It was an easy choice for me to get the PC version of Oblivion.  I'm sure my 360 displays the game better, and the 360 is probably smoother.  So what?  The PC version shines with the mods you can get for it, to expand the game so much more then anything on the 360.  The 360 game is going to be stagnant, besides a few pay for additions.  If Oblivion has even half the user community of Morrowind, I'll be playing separate campaigns, fighting new monsters, casting new spells, riding god knows what, etc. on the PC version, so the value I get out of the game is far better on the PC.

I also like many of the 'fixes' I can get now on the PC.  Like adjustments for how fast my armor gets banged up, more wildlife, better looking water, blood that stays around longer, etc.

I think the aiming would drive me nuts on the console too.  Oblivion is the most FPS like RPG game I've ever played.

From what I've seen though, my 2-3 year old PC with an XT850 puts out graphics that compare well with the 360 after tweaks.  I certainly don't think you need a top of the line PC to play Oblivion well, if you take a few minutes and tweak it.

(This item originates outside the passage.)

Task: estimate the ML-r²SCAN result for Sr5AsPH16Ru4 (No. 2) (at 300 K).
Answer: κ_L (isotopically pure) 2.3 W/(m K)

The PC version just gives users a lot more value over the long haul then the console Oblivion.  I'll come back to Oblivion in a year when I'm tired of it now.  By then, there will be new user mods, new user graphics, new user rules, and other additions that will give me a whole new game.  A copy of Oblivion for the 360 will be on eBay, or sit on a shelf gathering dust, no changes possible.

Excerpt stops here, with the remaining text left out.